Nine firefighters surround a large, white box. The AMST flight simulator is much larger than the model from the first scenario. It can represent a range of helicopter types and, in particular, resembles a model used by the German Federal police. Before they take to the skies, the hoist operator gives the firefighters instructions. He is also in control of the steel cable, communicates with the emergency services, and tells the pilot where to fly. The simulator takes off, and two firefighters hook themselves and their wrapped-up rescue back into the hoist so the hoist operator can pull them up. On the crane runway beams, the cabin slides through the hall, towards the roof of the house. The hoist operator lowers the firefighters down; with hand signals, they tell him that they have safely landed. Both crawl through the skylight. The group runs through this scenario several times, always in different teams.

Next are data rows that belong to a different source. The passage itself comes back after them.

B2GP-PLYP-D3(BJ)//ωB97X-D3(BJ) gives the gas-phase ion-pair formation e⁻ + SnMe3F → SnMe3⁺ + F⁻ + e⁻ (remark: not checked against measurements) a thermochemical threshold at 0 K of 8.24 eV. DFT-PBEsol predicts that Al-site Cu at the commensurate RuAl(110)/TiN(111) heterointerface, Ti-terminated on the TiN side (one solute atom per 1.64 nm², matched at 13:21 surface cells, rotated by 11.3°, TiN strained by 1.7% and -1.2%) (remark: the same calculation in r2SCAN missed its lab check; an idealized interface, with no sites tried inside the TiN; the conductor would break within itself first) has a Rice-Wang ΔW_sep per solute, solute retained on the cleaved RuAl surface (< 0 embrittling) of 0.27 eV. RPBE//r2SCAN+rVV10 gives the removal of one surface atom as Mo(g) on Cl-adsorbed Mo(100) (θ = 5.1 Cl/nm², initially adsorbate-free surface) (0.79 nm² cell) (remark: not checked against measurements; a rebuilt layer, which a real surface needn't reach; an upper bound; r2SCAN+rVV10's magnetism here may be an artefact) an energy required for removal at the least strongly held site found, any ligands being taken from the surface of 6.49 eV. ωB97X-D3(BJ) predicts that gaseous SeMeCl⁺ (doublet, cation of: chloro(methyl)selenium) has a zero-point vibrational energy (ZPVE) of 1.048 eV, a lowest harmonic vibrational frequency of 132 cm-1 and a highest vibrational frequency in the harmonic approximation of 3185 cm-1. HISS predicts that an As dangling bond (backed by one As, one Ga and one In) near the interface of Al2O3 on As-terminated In0.5Ga0.5As(001) (1.3 Å into the In0.5Ga0.5As from interface 1, the upper As-terminated (001) face of In0.5Ga0.5As against Al2O3, total charge 0, reaction: As-H + H2O → As-OH + H2) (remark: one path at one site in one model; an end point may not be fully relaxed; not checked against measurements) has an initial-state energy relative to the isolated neutral passivated site and gas-phase H2O of -0.31 eV and an energy of the reaction end point, taking the isolated charge-neutral passivated site plus H2O(g) as zero of 0.39 eV. r2SCAN + harmonic transition-state theory gives S migration by the interstitial mechanism in IrAl (space group Pm-3m) (remark: not checked against measurements; the real crystal is probably full of vacancies, unlike this ideal one; the small cell strains the interstitial, raising its energy; the small cell strains the saddle, raising its energy; most of the impurity would be trapped at vacancies, so a measured diffusivity would be lower) a log10 of the diffusion coefficient in m²/s at 100 °C of -17.5, a log10 of the diffusion coefficient in m²/s at 400 °C of -12.9, a log10 of the diffusion coefficient in m²/s at 800 °C of -10.8, an activation energy for diffusion from the Arrhenius slope at 400 °C of 0.77 eV and a base-10 logarithm of the Arrhenius prefactor for diffusion in m²/s at 400 °C of -7.2. r2SCAN+rVV10 gives a freestanding HfO2 membrane with (111) faces and 4 cation layers, derived from the polar oIII polymorph (Pca2_1) (polar axis c, with 1 × (OH⁻ added on the positive face and H⁺ added on the negative face) per 45 Å² cell) (remark: not checked against measurements) a relaxation of the metal-layer spacing d_1,2 compared with the bulk crystal (first layer on the positive side of the polarization) of 0.3 %, a relaxation of the metal-layer spacing d_2,3 compared with the bulk crystal (first layer on the positive side of the polarization) of 0.0 % and a relaxation of the metal-layer spacing d_3,4 compared with the bulk crystal (first layer on the positive side of the polarization) of -0.5 %. optB88-vdW//r2SCAN+rVV10 predicts that the reaction HfCp(NMe2)3 → C11H22HfN3* + H* (by C-H scission; HfCp(NMe2)3 = (cyclopentadienyl)tris(dimethylamido)hafnium) at a full inhibitor layer of butanethiol (bound by BuSH → C4H9* + S* + ½ H2; 2.7 per nm²), less one molecule per cell, on bare W(110) (1.48 nm² cell) (remark: not checked against measurements) has a final-state energy with products adsorbed, relative to reactants at infinite separation of -1.86 eV. RPBE//rev-vdW-DF2 predicts that the decomposition step of surface-bound cyclic CCHCHCHCHCH to cyclic CCCHCHCHCH plus adsorbed H on Ru(0001) (remark: not checked against measurements) has an energy of reaction with all species adsorbed separately of -0.09 eV. a collision-limit estimate on PBE0-D3(BJ) predicts that the gas-phase reaction [Ge(OEt)2]2 → 2 Ge(OEt)2 (remark: not checked against measurements) has a log10 of the upper limit to the high-pressure-limit rate constant (s⁻¹) at 200 °C of 8.3, a log10 of the upper limit to the high-pressure-limit rate constant (s⁻¹) at 300 °C of 10.3 and a log10 of the upper limit to the high-pressure-limit rate constant (s⁻¹) at 400 °C of 11.7. r2SCAN ΔSCF on r2SCAN+rVV10 geometries gives a Cl atom (in AlCl2; bonded to Al; accepting 2 H bonds from O) of the adsorbed product of the step O-H* + AlCl3 → O-AlCl2* + HCl on amorphous SiO2 with 4.1 OH per nm² (coverage 0.69 per nm²) (remark: its lab check passed, but had no case like this; one small patch, and a learned potential made the glass; the surface is metastable, as it has a lower form; the product may have lower forms) a Cl 2p3/2 binding energy (referenced to the vacuum level of the adsorbate-free surface, calibrated to one measured line) of 205.46 eV. HISS gives N on O's site in amorphous InGaZnO4 of low density (5.24 g/cm³) (at an O site originally bonded to Ga at 1.84 Å, Ga at 1.84 Å, Zn at 2.04 Å) (remark: a learned potential made the glass; not checked against measurements, and a related check on crystals missed; a single hole may be bound too weakly; one site in one model) a (+/0) thermodynamic transition level below the conduction band edge of 1.83 eV, a (0/-) thermodynamic transition level below the conduction band edge of 0.77 eV, a (+/0) thermodynamic transition level above the valence band edge of 1.55 eV and a (0/-) thermodynamic transition level above the valence band edge of 2.61 eV. ωB97M-V//PBE0-D3(BJ) gives gaseous Pt(MeCp)Me3 a multiplicity of the most stable spin state of 1. DFT-HSE06 predicts that CaCu4In (space group F-43m) (r2SCAN structure) has a specific Sharvin conductance, (001) plane of 0.627 ×10¹⁵ S/m², a specific Sharvin conductance, (110) plane of 0.678 ×10¹⁵ S/m² and a specific Sharvin conductance, (111) plane of 0.672 ×10¹⁵ S/m². RPBE//rev-vdW-DF2 predicts that decomposition of adsorbed HCOOH to adsorbed HCO and adsorbed OH on the Cu(111) surface (remark: not checked against measurements) has an energy of reaction with all species adsorbed separately of 1.26 eV. DFT-r2SCAN predicts that an O atom (bonded to 3 In and 1 Zn; 2.80 Å from the defect) at interstitial H (charge +1; as a hydroxyl; nearest metals Zn at 2.2 Å, In at 2.6 Å, In at 2.7 Å, In at 2.8 Å and In at 2.9 Å) in amorphous indium gallium zinc oxide with an atomic ratio of In:Ga:Zn = 10:1:1 (remark: not checked against measurements; a learned potential made the glass; without the cell's charged background, about 0.2 eV higher per unit of positive charge; with the core hole its sign may differ) has an initial-state ΔBE(O 1s) vs. the O mean in the defect-free film of 0.47 eV and an initial-state oxygen 1s core-electron binding energy minus that of the same atom without the defect of 0.31 eV.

DFT results

Experiment gives unstrained Br3CsPb (Pnma) a volume of 39.83 Å³/atom (diffraction).
Task: estimate the PBEsol result for orthorhombic Br3CsPb ((010) in-plane biaxial strain of -1.5%).
Answer: volume 36.1 Å³ per atom

Task: estimate the r2SCAN result for Au2In2Sc3Zn2 (Cm, monoclinic) (same cell size and shape as Sc3Au2Al2Zn2).
Answer: density of states within about 0.2 eV of the Fermi level 0.416 states/eV per atom, shear modulus (Hill average) 59.48 GPa, Young's modulus (Hill average) 155.1 GPa, Poisson's ratio (Hill average) 0.304, longitudinal speed of sound in a polycrystal 4.808 km/s and transverse speed of sound in a polycrystal 2.552 km/s

Task: estimate the r2SCAN result for Ba2GaO6Ta (Fm-3m, cubic).
Answer: formation energy -3.05 eV per atom

Q: What does r2SCAN give for Cu2ZnGeS4 (P1)?
A: The energy relative to the I-42m order is 5.662 meV/atom.

Task: estimate the r2SCAN result for CoPd2PtTe6 (R-3, rhombohedral) (under 0.5 GPa).
Answer: volume 23.1 Å³ per atom

Q: What does r2SCAN give for Cd2GeSiP4 (I-4)?
A: The density is 4.272 g/cm³, the mean distance to the nearest neighbour is 2.342 Å, the lattice constant a is 5.728 Å, the lattice constant c is 10.65 Å and the mean distance from the Cd site to its 4 nearest neighbours is 2.568 Å.

Task: estimate the LDA (VWN) result for Pt3Ni2CuAl6 (Cmmm).
Answer: theoretical band gap 0.00 eV

Q: What does HSE06 give for Cu4O6PbSr (C2/m, monoclinic)?
A: The theoretical band gap is 0.00 eV.

Q: What does rMS-RPBEl give for FeGaMn2N (P4/mmm, tetragonal)?
A: The volume is 11.7 Å³ per atom.

Q: What does PBEsol give for Lu2O7Pb2 (Fd-3m, cubic)?
A: The onset of strong absorption (10 per μm) is 2.438 eV, the reflectance at 589 nm is 21.85 %, the refractive index at 589 nm is 2.715, the extinction coefficient at 589 nm is 0.308, the refractive index at 193 nm is 2.306 and the extinction coefficient at 193 nm is 1.402.

Task: estimate the OFR2 result for Hg2MgTe3 (I4/mmm) (remark: doubtful: it includes the strain energy of another functional's geometry).
Answer: formation energy -0.32 eV per atom

Q: What does r2SCAN+SOC give for NaPdSr3 (I4mm, tetragonal)?
A: The formation energy is -0.21 eV per atom.

Q: What does r2SCAN give for Ag2CdGeSTe3 (P1, triclinic) (P1 atomic arrangement with 67% mixed pairs)?
A: The theoretical band gap is 0.51 eV.

Task: estimate the PET-MAD-S 1.6 (machine-learned potential) result for Zn3Ga2Se6 (R3) (-1% biaxial strain in the (10-10) plane).
Answer: volume 23.6 Å³ per atom

Q: What does HISS give for Co2NiPd (P4/nmm) (on the lattice of Co2PtPd)?
A: The density of states within about 0.2 eV of the Fermi level is 0.279 states/eV per atom, the spin polarisation near the Fermi level is -13.69 % and the largest spin moment on one atom is 2.411 μB.

Q: What does CHGNet 0.3.0 (machine-learned potential) give for BiNiO3 (R3m, rhombohedral)?
A: The lowest optical phonon at the zone centre (negative if imaginary) is 94.57 cm⁻¹.

Q: What does r2SCAN give for BiGaHK (P3m1, trigonal) (remark: doubtful)?
A: The mean distance from the Ga site to its first shell of neighbours is 1.637 Å.

Q: What does HSE06 give for NbSe4Ti (C2/m, monoclinic) (remark: doubtful: the average over energy may be far from the value at the Fermi level itself, and can even change the other way)?
A: The density of states within about 0.4 eV of the Fermi level is 0.292 states/eV per atom.

Task: estimate the WC result for CaFe4Sb12 (Im-3) (remark: doubtful: it includes the strain energy of another functional's geometry).
Answer: formation energy -0.19 eV per atom

Task: estimate the r2SCAN+D3(BJ) result for C6H12N2S4 (P-1) (remark: without LO-TO splitting).
Answer: highest zone-center phonon frequency 3277 cm⁻¹

Task: estimate the PBEsol result for B6Mn5 (Cmmm, orthorhombic) (FM spin arrangement).
Answer: longitudinal speed of sound in a polycrystal 8.865 km/s, transverse speed of sound in a polycrystal 5.254 km/s and elastic Debye temperature 872.2 K

Q: What does HSE06 give for Cd3HgSe2Te2 (Amm2)?
A: The theoretical smallest direct gap is 0.849 eV and the median energy of the optical transitions is 5.045 eV.

Q: What does PBEsol give for MnIrCoAl (P4/nmm) (+0.8% uniaxial strain along [001])?
A: The net magnetic moment is 1.05 μB per atom.

Q: What does PBEsol give for CTi2 (P-3m1) (on the lattice of CV2)?
A: The elastic Debye temperature is 654.5 K.

Task: estimate the PBEsol+DMFT result for AuC2GeMo4 (P-6m2, hexagonal).
Answer: largest lasting moment of a d shell in the paramagnet 0.083 μB, largest instantaneous moment of a d shell 1.756 μB and mass enhancement of the quasiparticles 1.100

Q: What does DD-r2SCANH give for C14H14N4O4 (P-1, triclinic) ((001) in-plane biaxial strain of +1.5%)?
A: The theoretical smallest direct gap is 4.914 eV.

Q: What does PBEsol give for AgIn2Ni (P3m1, trigonal) (under 4 GPa) (remark: doubtful: the k-mesh, or the interpolation on it, may be too coarse)?
A: The density of states within about 0.2 eV of the Fermi level is 0.496 states/eV per atom and the mean Fermi velocity is 5.769 10⁵ m/s.

Q: What does LDA give for Cr2Ir2CoNi (Pm)?
A: The density of states within about 0.2 eV of the Fermi level is 0.975 states/eV per atom.

Q: What does HSE06 give for Cd3O8Pb5 (Cm, monoclinic)?
A: The theoretical smallest direct gap is 2.593 eV.

Experiment gives CdP2 (Pna21) at ambient pressure a volume of 23.07 Å³/atom (diffraction).
Q: What does HSE06 give for orthorhombic CdP2 (under 4 GPa)?
A: The volume is 22.1 Å³ per atom.

Task: estimate the PBEsol result for Br12CrCs4Si (R-3m, rhombohedral).
Answer: theoretical band gap 0.00 eV

Q: What does PET-OMAD-S (machine-learned potential) give for Ga2Al3As5 (Cm)?
A: The bulk modulus is 66 GPa.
A Sr atom occupying a K lattice site (6-fold site) in K3 N1 O3 in I4cm (4.17% Sr) was studied in DFT-HSE06, where its calculated widest gap near the Fermi level equals 0.784 eV, its net spin moment of the cell equals 1 μB and its largest spin moment on one atom equals 0.095 μB.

Ein Feuerwehrmann hebt die Hand und blickt nach oben

Although the team is preparing for real emergencies, they have plenty of fun on the exercise, occasionally wrapping the rescue bags around each other a little tighter than is strictly necessary. The professional firefighters from the Regensburg brigade are experienced, with quite a few real-life missions under their belt. Group leader Stefan Stauber informs us that they are called to around 50 height rescue operations every year. “Why would you do this job?” I ask and am met with hearty laughter. “It’s a huge challenge, the feeling of trust and camaraderie are unparalleled, and it’s really fun to find solutions together.”

Saving lives together

The training session is complete. The firefighters listen to the hoist operator’s closing words and applaud. Their muscle memory has put a lot of work in today: All the procedures and movements must be internalized so thoroughly that they can be applied without thinking on duty in a real-life rescue situation. “These uniform standards are a life insurance policy for rescue professionals and helicopter operators,” explains Tobias Vogl. And that’s why this large hall is based on a strong sense of camaraderie. No matter the color of the helicopter, no matter if it’s the mountain rescue or the fire brigade in the hoist: They all train and save lives together here.